Resurrection: Christ as the stranger on the road

In the weeks following Easter, our workers in Melbourne CBD have been reflecting on the different ways that the early Christian communities understood the resurrection of Jesus. A few days ago we had a look at an encounter with the resurrected Jesus from Luke's gospel:

Now on that same day two of them were going to a village called Emmaus, about seven miles from Jerusalem, and talking with each other about all these things that had happened. While they were talking and discussing, Jesus himself came near and went with them, but their eyes were kept from recognising him. And he said to them, ‘What are you discussing with each other while you walk along?’ They stood still, looking sad. Then one of them, whose name was Cleopas, answered him, ‘Are you the only stranger in Jerusalem who does not know the things that have taken place there in these days?’ He asked them, ‘What things?’ They replied, ‘The things about Jesus of Nazareth, who was a prophet mighty in deed and word before God and all the people, and how our chief priests and leaders handed him over to be condemned to death and crucified him. But we had hoped that he was the one to redeem Israel. Yes, and besides all this, it is now the third day since these things took place. Moreover, some women of our group astounded us. They were at the tomb early this morning, and when they did not find his body there, they came back and told us that they had indeed seen a vision of angels who said that he was alive.
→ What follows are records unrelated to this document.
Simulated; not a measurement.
{"formula": "BaTa6O16", "space_group": "Amm2", "property": "point defect", "of": {"defect": "Ba vacancy"}, "method": {"name": "r²SCAN supercell at one k-point, searched from several starting structures in PBEsol, corrected for its size, and set against HSE06's band edges", "program": "VASP 6.6.1, with our DFT code for the band edges and the permittivity, and pydefect 0.10.1 for the correction", "known_error": "This sort of defect wasn't checked systematically, but donors' levels deeper than 0.1 eV were 0.4 eV from measured ones on average, and anion vacancies' 0.6 eV, and localised holes were up to 0.8 eV too deep; formation energies were 0.5 eV off for Schottky and Frenkel pairs, nearly all in halides, and a like calculation of neutral oxygen vacancies was 0.8 eV off."}, "notes": ["Charges from +2 to −2 were calculated, in a supercell of 69 atoms whose images lie 9.9 Å apart. There, at one mean-value k-point, away from Γ, VASP relaxed 32 defect structures with PBEsol, and then, with r²SCAN, the best at each charge that the defect held. A relaxation stops, often at its first step in the second functional, once it is predicted to gain under 4 meV more in the first or 8 meV in the second, and that gain is counted. One that runs out of steps may have up to 50 meV left. The size correction (after Kumagai and Oba) uses a static permittivity taken as 49 to over 200 by axis. In our DFT code's perturbation theory with r²SCAN a polar vibration is imaginary, at 55i cm⁻¹, so the crystal has no static permittivity of its own, and that vibration is taken as real and very soft.", "At a charge of 0 or above, the vacancy's holes can bond the anions around it in many ways. So further starting structures brought those anions together, or moved one towards the empty site. The most promising new structures, if any, were also relaxed in r²SCAN, and count where it finds them clearly lower. A still lower one isn't ruled out.", "Only the nearest neighbours are listed, so longer bonds may be left out. In such a compound of Ta, HSE06's gap may be too wide as well as too narrow, and the levels' depths err with it. The edges' error also passes into the formation energies of charged states, and of those with a shallow or localised carrier.", "The remaining notes are on the crystal's structure and ground state.", "The gap in r²SCAN is typically 20 to 30% too narrow, by our tests."], "caution": "Some of these results are doubtful; see the notes after them.", "structure": {"cell": {"a": 3.882, "b": 10.283, "c": 15.124}, "sites": [["Ba", "2a", 0, 0, -0.0001], ["Ta", "2b", 0.5, 0, 0.1943], ["Ta", "2b", 0.5, 0, 0.4074], ["Ta", "4e", 0.5, 0.1852, 0.5848], ["Ta", "4e", 0.5, 0.1858, 0.8334], ["O", "2a", 0, 0, 0.1856], ["O", "2a", 0, 0, 0.4032], ["O", "2b", 0.5, 0, 0.5427], ["O", "2b", 0.5, 0, 0.8777], ["O", "4d", 0, 0.1763, 0.8515], ["O", "4d", 0, 0.1908, 0.5812], ["O", "4e", 0.5, 0.1225, 0.2944], ["O", "4e", 0.5, 0.1269, 0.0951], ["O", "4e", 0.5, 0.1504, 0.7112], ["O", "4e", 0.5, 0.1983, 0.4473]], "relaxed_in": "r²SCAN", "starting_structure": "a calculated one from the Materials Project"}, "values": {"host_band_gap_eV": 3.7, "stable_charges": null, "transition_levels": [{"charges": "0/-1", "above_valence_band_eV": null, "below_conduction_band_eV": null}, {"charges": "-1/-2", "above_valence_band_eV": 0.36, "below_conduction_band_eV": 3.33, "kind": "hole localised at the defect"}], "formation_energy_with_fermi_level_at_valence_band_top_eV": {"+2": 2.73, "+1": 2.82, "0": null, "-1": 3.05, "-2": 3.41}, "formation_energy_with_fermi_level_in_mid_gap_eV": -0.29, "growth_for_these_energies": {"favours_the_defect": "most", "chemical_potentials_from_elements_at_0_K_eV": {"Ba": -6.82}, "in_equilibrium_with": ["the phases into which the crystal would decompose, in its place", "O₂ gas at 1000 K and 1 bar", "solid Ta₂O₅ (structure by analogy)", "solid BaTa₂O₆ (structure by analogy)"]}, "opposite_growth": {"chemical_potentials_from_elements_at_0_K_eV": {"Ba": -3.87}, "in_equilibrium_with": ["the phases into which the crystal would decompose, in its place", "solid Ta₂O₅ (structure by analogy)", "solid BaTa₂O₆ (structure by analogy)", "solid Ba₂Ta₁₅O₃₂ from the Materials Project"], "adds_to_formation_energy_eV": 2.95}, "unpaired_electrons": {"-1": 1, "-2": 0}, "capture_of_a_carrier": {"charge_before": -1, "captures": "electron", "zero_phonon_line_eV": 3.33, "relaxation_energy_eV": 1.22, "mean_phonon_energy_meV": 58, "huang_rhys_factor": 21.2, "classical_barrier_to_nonradiative_capture_eV": 0.91, "emission_peak_if_radiative_eV": 2.11, "emission_width_at_300_K_eV": 0.7}}, "ground_state": {"method": "r²SCAN", "program": "our DFT code", "energy_above_hull_meV_per_atom": 7, "magnetic_order": "none"}, "notes_on_the_results": {"notes": ["By its imaginary polar vibration the perfect crystal would distort at 0 K, and these numbers are for the undistorted form.", "Aligned by the mean electrostatic potential, HSE06's valence-band top lies 0.71 eV below r²SCAN's, and its conduction-band bottom 0.26 eV above r²SCAN's, whose gap is 2.73 eV with the supercell's settings. These values leave out spin–orbit coupling, which narrows the ground state's gap by 0.02 eV. Unless it is said below, a deep level stays put while those edges move, so its depth changes by that edge's shift.", "The level (0/−1) isn't given: a further hole may well be held like the one before it, but this method can't show how deeply. At the level (−1/−2) the hole is localised on a single O (one with 1 Ba and 2 Ta neighbours). Its energy is taken from the orbital that it empties, in the distorted cell with that orbital filled, since r²SCAN would spread it out, and moves with the valence-band top from r²SCAN to HSE06.", "At a charge of −2, its 9 nearest O (at first 2.68 to 2.89 Å away) move about 0.05 Å outwards. At a charge of +1, with one unpaired electron and 80% of the atoms' spin on two O, one O atom nearby moves 1.3 Å towards the site, and then has 1 O at 1.35 Å. At a charge of +2, one O atom nearby moves 1.4 Å towards the site, and then has 2 O at 1.46 Å. At a charge of −1 the defect has the localised hole. 68% of its orbital is on one O, with 6% on another O nearby. The first O's 2 bonds to Ta, of 1.95 Å, lengthen by 0.11 Å, and its bond to Ba, of 3.42 Å, shortens by 0.02 Å. The O moves 0.20 Å out of the plane of those three.", "At a charge of 0 it or the atoms near it can rearrange, but the best such structure that was found misses being stable by 0.20 eV where it comes nearest: one O atom nearby moves 1.2 Å towards the site, and then has 1 O at 1.51 Å.", "These energies put the crystal 7 meV per atom above its competing phases of other formulas, which is within the functional's error, so it is taken as level with them, which narrows the chemical potentials' range or fixes them.", "At a charge of −1 the defect can capture an electron from the conduction-band bottom, which frees 3.33 eV. The atoms then move, by 3.7 amu^½ Å in mass-weighted distance, and give 1.22 eV to phonons, so the emission peaks at 2.11 eV. Of that relaxation, 0.38 eV is the correction for the cell's size, mostly for the ions' polarisation beyond it. The motion and its forces are only those within the cell. By the forces that set off that motion, the phonons' mean energy is 58 meV, and so the Huang–Rhys factor is 21. That makes the band 0.62 eV wide at half its height in the cold, and 0.70 eV at 300 K. The two states' parabolas cross 0.91 eV up, which is the classical barrier to capture without light. Any error in HSE06's gap passes into these energies. Stiff modes rule the phonons' mean energy, so the Huang–Rhys factor is a lower bound. In our tests in GaN, this method's emission peaks were 0.15 to 0.9 eV too low.", "These further numbers aren't settled. By r²SCAN's own states, at +2, +1, 0 and −2, without the trapped one, (+1/−2) lies 0.20 eV above the valence-band top.", "Whether the perfect crystal traps a hole as deeply isn't known. Whether a charge more positive than 0 is stable isn't known, since that turns on an energy that this method can't give.", "These numbers aren't settled, and are only for information. The charges that came out stable are +2, +1, −1 and −2. With the Fermi level at the valence-band top, the formation energy came out at 3.04 eV or less at a charge of 0. A bound isn't a run's energy, but that of the next charge with a weakly bound carrier added. Counted from the valence-band top, the runs put the level (+2/+1) at 0.10 eV and the level (+1/−1) at 0.11 eV.", "O₂ is taken as no richer than at 1000 K and 1 bar, and all else is at 0 K. With the Fermi level less than 1.99 eV below the conduction-band bottom its energy is below zero, so it would form until it had pushed the Fermi level back."]}, "run_times": {"this_property": ["Our DFT code, r²SCAN single point (23 atoms, 40 k-points): 15 s on 4 vCPUs (AMD EPYC).", "Our DFT code, HSE06 single point with band energies (23 atoms, 54 k-points, bands at 3 k-points): 2.7 min on 16 vCPUs (AMD EPYC).", "Our DFT code, r²SCAN single point with band energies (23 atoms, 64 k-points, bands at 4 k-points): 16 s on 4 vCPUs (AMD EPYC).", "Our DFT code, r²SCAN DFPT Γ-point phonons, permittivity and Born charges with their ground state (23 atoms, 40 k-points, further k-points of its own for the field's response): 78 s on 16 vCPUs (AMD EPYC).", "pydefect, finite-size charge corrections, 35 runs: 2 to 6 s each on 4 vCPUs, summing to 1.8 min.", "Its runs, timed or not, include those on the perfect crystal, and any on an element, but not those behind its hull of competing phases."]}}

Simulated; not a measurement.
{"formula": "Sr2InAlO5", "space_group": "Cmc2_1", "property": "band gap", "method": {"name": "HSE06, without phonons or spin–orbit coupling, but for the values that name the coupling", "program": "dft"}, "values": {"band_gap_eV": 4.43, "gap_type": "direct", "valence_top_at": "Γ", "conduction_bottom_at": "Γ", "least_direct_gap_eV": 4.43, "band_gap_with_spin_orbit_eV": 4.43}, "structure": {"cell": {"a": 3.3, "b": 14.096, "c": 10.668}, "sites": [["Sr", "4a", 0, 0.1026, 0], ["Sr", "4a", 0, 0.137, 0.3526], ["In", "4a", 0, 0.2121, 0.6424], ["Al", "4a", 0, 0.4506, 0.2368], ["O", "4a", 0, 0.043, 0.6626], ["O", "4a", 0, 0.287, 0.0092], ["O", "4a", 0, 0.3243, 0.2738], ["O", "4a", 0, 0.3596, 0.6702], ["O", "4a", 0, 0.4971, 0.8843]], "relaxed_in": "r²SCAN", "starting_structure": "a calculated one from the Alexandria database"}, "ground_state": {"method": "r²SCAN", "program": "dft", "energy_above_hull_meV_per_atom": 66, "band_gap_eV": 3.46, "magnetic_order": "none"}, "notes_on_the_results": {"notes": ["Spin–orbit coupling doesn't change the gap in r²SCAN on this structure, and so is taken not to change HSE06's."], "on_the_method": {"known_error": "In our tests on crystals other than halides to which it gave 4 to 6 eV, HSE06 missed 14 measured band gaps by 0.4 eV on average, nearly always too narrow, and 28 edges of absorption by as much, either way."}}, "run_times": {"this_property": ["HSE06 single point with band energies (18 atoms, 24 k-points, bands at 6 k-points): 38 s on 16 vCPUs (AMD EPYC).", "r²SCAN+SOC single point with band energies (18 atoms, 81 k-points, with a search for the band edges over many further k-points): 72 s on 16 vCPUs (AMD EPYC).", "Together these used 29 vCPU-minutes.", "Of these, the runs added for a study of the band edges with spin–orbit coupling (methods run: r²SCAN+SOC) used 19 vCPU-minutes.", "A calculation may also rest on runs that weren't added for it."]}}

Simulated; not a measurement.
{"formula": "Bi2O2(SeO3)", "space_group": "Aem2", "property": "point defect", "of": {"defect": "Mg on Bi's site", "site": ["Bi", "4c", 0.379, 0.25, 0.4682]}, "method": {"name": "r²SCAN+rVV10 supercell at one k-point, searched from several starting structures in PBEsol, corrected for its size, and set against HSE06's band edges", "program": "VASP 6.6.1, with our DFT code for the band edges and the permittivity, and pydefect 0.10.1 for the correction", "known_error": "Twenty-four acceptors' levels were 0.26 eV from measured ones on average, and mostly too deep, and localised holes were up to 0.8 eV too deep; formation energies were 0.5 eV off for Schottky and Frenkel pairs, nearly all in halides, and a like calculation of neutral oxygen vacancies was 0.8 eV off."}, "notes": ["Places off the site weren't searched at a charge of −1, and so small an ion may lie lower at one. Only the nearest neighbours are listed, so longer bonds may be left out. In such a compound of Bi, HSE06's gap may be too wide as well as too narrow, and the levels' depths err with it. The edges' error also passes into the formation energies of charged states, and of those with a shallow or localised carrier.", "The remaining notes are on the crystal's structure and ground state.", "Without spin–orbit coupling, a wide gap in r²SCAN+rVV10 of an oxide of Bi is typically within about 10% of the measured edge of absorption.", "With spin–orbit coupling a gap in r²SCAN+rVV10 is usually too narrow, so it needn't be nearer the real one than the gap without."], "caution": "Some of these results are doubtful; see the notes after them.", "structure": {"cell": {"a": 11.324, "b": 16.244, "c": 5.475}, "sites": [["Bi", "4c", 0.1193, 0.25, 0], ["Bi", "4c", 0.379, 0.25, 0.4682], ["Bi", "8d", 0.1113, 0.0851, 0.4653], ["Se", "8d", 0.3599, 0.0852, 0.9533], ["O", "4a", 0, 0, 0.2499], ["O", "4c", 0.2045, 0.25, 0.3635], ["O", "8d", 0.0109, 0.1625, 0.1958], ["O", "8d", 0.2301, 0.0548, 0.0796], ["O", "8d", 0.3029, 0.1565, 0.7525], ["O", "8d", 0.4221, 0.1452, 0.1732]], "relaxed_in": "r²SCAN+rVV10", "starting_structure": "a measured one from the Crystallography Open Database"}, "values": {"host_band_gap_eV": 4.06, "stable_charges": [0, -1], "further_charges_may_be_stable": true, "transition_levels": [{"charges": "0/-1", "above_valence_band_eV": 0.71, "below_conduction_band_eV": 3.35, "kind": "hole localised at the defect"}], "formation_energy_with_fermi_level_at_valence_band_top_eV": {"0": 1.93, "-1": 2.64}, "formation_energy_with_fermi_level_in_mid_gap_eV": 0.61, "growth_for_these_energies": {"favours_the_defect": "most", "chemical_potentials_from_elements_at_0_K_eV": {"Mg": -4.95, "Bi": -1.82}, "in_equilibrium_with": ["O₂ gas at 1000 K and 1 bar", "solid MgO from the Materials Project", "solid MgSeO₃ (structure by analogy)"]}, "unpaired_electrons": {"0": 1, "-1": 0}, "capture_of_a_carrier": {"charge_before": 0, "captures": "electron", "zero_phonon_line_eV": 3.35, "relaxation_energy_eV": 1.26, "mean_phonon_energy_meV": 40, "huang_rhys_factor": 31.2, "classical_barrier_to_nonradiative_capture_eV": 0.86, "emission_peak_if_radiative_eV": 2.08, "emission_width_at_300_K_eV": 0.66}}, "ground_state": {"method": "r²SCAN+rVV10", "program": "our DFT code", "energy_above_hull_meV_per_atom": 0, "magnetic_order": "none"}, "notes_on_the_results": {"notes": ["Charges from +1 to −1 were calculated, in a supercell of 96 atoms whose images lie 11.3 Å apart. There, at one mean-value k-point, away from Γ, VASP relaxed nine defect structures with PBEsol, and then, with r²SCAN+rVV10, the best at each charge that the defect held. A relaxation stops, often at its first step in the second functional, once it is predicted to gain under 4 meV more in the first or 8 meV in the second, and that gain is counted. One that runs out of steps may have up to 50 meV left. The size correction (after Kumagai and Oba) uses a static permittivity taken as 14 to 117 by axis. In our DFT code's perturbation theory with r²SCAN a polar vibration is too near zero in frequency to fix the permittivity, and that vibration is taken as real and very soft. Of three sites it is on the one that is lowest at a charge of −1, by 0.02 and 0.14 eV in PBEsol. Its other charges were started only there, and on another site its levels may differ.", "Aligned by the mean electrostatic potential, HSE06's valence-band top lies 0.46 eV below r²SCAN+rVV10's, and its conduction-band bottom 0.30 eV above r²SCAN+rVV10's, whose gap is 3.30 eV with the supercell's settings. These values leave out spin–orbit coupling, which narrows the ground state's gap by 0.34 eV. Unless it is said below, a deep level stays put while those edges move, so its depth changes by that edge's shift.", "At the level (0/−1) the hole is localised on a single O (one with 2 Bi and 1 Mg neighbours). Its energy is taken from the orbital that it empties, in the distorted cell with that orbital filled, since r²SCAN would spread it out, and moves with the valence-band top from r²SCAN to HSE06. It isn't clear whether one of its orbitals shifts with a band edge from r²SCAN to HSE06, which leaves its donor level unsettled.", "At a charge of −1, it has 5 O at 1.93 to 2.13 Å, where Bi had 5 O at 2.06 to 2.40 Å, and lies 0.3 Å off the site. At a charge of 0 the defect has the localised hole. 76% of its orbital is on one O, with 10% on another O nearby. The first O's bond to Mg, of 1.93 Å, lengthens by 0.05 Å, and its 2 bonds to Bi, of 2.16 to 2.28 Å, lengthen by between 0.12 and 0.26 Å. The O moves 0.25 Å relative to those neighbours.", "At a charge of 0 the defect can capture an electron from the conduction-band bottom, which frees 3.35 eV. The atoms then move, by 4.8 amu^½ Å in mass-weighted distance, and give 1.26 eV to phonons, so the emission peaks at 2.08 eV. Of that relaxation, 0.31 eV is the correction for the cell's size, mostly for the ions' polarisation beyond it. The motion and its forces are only those within the cell. By the forces that set off that motion, the phonons' mean energy is 40 meV, and so the Huang–Rhys factor is 31. That makes the band 0.53 eV wide at half its height in the cold, and 0.66 eV at 300 K. The two states' parabolas cross 0.86 eV up, which is the classical barrier to capture without light. Any error in HSE06's gap passes into these energies. Stiff modes rule the phonons' mean energy, so the Huang–Rhys factor is a lower bound. The electron is taken from its band's edge, though by this method it first traps itself in this crystal, by 0.44 eV, which would lower the zero-phonon line by as much. In our tests in GaN, this method's emission peaks were 0.15 to 0.9 eV too low.", "At a charge of +1, r²SCAN+rVV10's own state would be stable. It is left out, since this method can't put a further hole's energy on the same footing as the trapped first one's, so the defect may well turn positive.", "These further numbers aren't settled. A state at a charge of +1 isn't counted, since this method can't put a further, loosely held hole on the same footing as the trapped first one. If it is counted, then by r²SCAN+rVV10's own states, at +1, 0 and −1, without the trapped one, (+1/−1) lies 0.71 eV above the valence-band top.", "By this method a hole also traps itself in the perfect crystal, by 0.43 eV, so no more than the rest of its depth binds it to the defect.", "O₂ is taken as no richer than at 1000 K and 1 bar, and all else is at 0 K. With the Fermi level less than 1.42 eV below the conduction-band bottom its energy is below zero, so it would form until it had pushed the Fermi level back.", "The remaining notes are on the crystal's structure and ground state.", "The ground state's band edges weren't searched for again with spin–orbit coupling, so its gap with that may be too wide."]}, "run_times": {"this_property": ["Our DFT code, r²SCAN single point, 2 runs (32 atoms): 33 s (24 k-points) and 1.7 min (96 k-points) on 4 vCPUs (Intel Xeon 6975P-C).", "Our DFT code, r²SCAN single point with band energies, 4 runs (32 atoms): from 38 s (24 k-points, bands at 15 k-points) to 1.9 min (24 k-points, bands at 50 k-points) on 4 vCPUs, summing to 4.9 min.", "Our DFT code, HSE06 single point with band energies (32 atoms, 12 k-points, bands at 3 k-points): 2.4 min on 16 vCPUs (AMD EPYC).", "Our DFT code, r²SCAN DFPT Γ-point phonons, permittivity and Born charges with their ground state (32 atoms, 24 k-points, further k-points of its own for the field's response): 2.2 min on 16 vCPUs (AMD EPYC).", "Our DFT code, r²SCAN DFPT Γ-point phonons with their ground state (32 atoms, 80 k-points): 7.8 min on 16 vCPUs (Intel Xeon).", "pydefect, finite-size charge corrections, 19 runs: 2 to 5 s each on 4 vCPUs (AMD EPYC), summing to 57 s.", "Its runs, timed or not, include those on the perfect crystal, and any on an element, but not those behind its hull of competing phases."]}}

Some of those who were with us went to the tomb and found it just as the women had said; but they did not see him.’ Then he said to them, ‘Oh, how foolish you are, and how slow of heart to believe all that the prophets have declared! Was it not necessary that the Messiah should suffer these things and then enter into his glory?’ Then beginning with Moses and all the prophets, he interpreted to them the things about himself in all the scriptures.
As they came near the village to which they were going, he walked ahead as if he were going on. But they urged him strongly, saying, ‘Stay with us, because it is almost evening and the day is now nearly over.’ So he went in to stay with them. When he was at the table with them, he took bread, blessed and broke it, and gave it to them. Then their eyes were opened, and they recognised him; and he vanished from their sight. They said to each other, ‘Were not our hearts burning within us while he was talking to us on the road, while he was opening the scriptures to us?’
(Luke 24:13-32, NRSV)

One of the things we particularly noticed was that in this story the resurrected Jesus is found in a stranger on the road - and that at first his followers don't recognise him. It seems that Luke's community might have expected that any stranger could turn out to be their teacher Jesus. When we were looking at this story we had just been talking about some of the things that had been going on in our back laneway - particularly drug use. We found that this story challenged us to be open to finding the resurrected Christ in our neighbours who use drugs in that space. This story might suggest that the way to find Christ's presence in the stranger is by inviting the stranger to share a meal (perhaps in Credo Café) - in the story, this is when Christ's presence is revealed.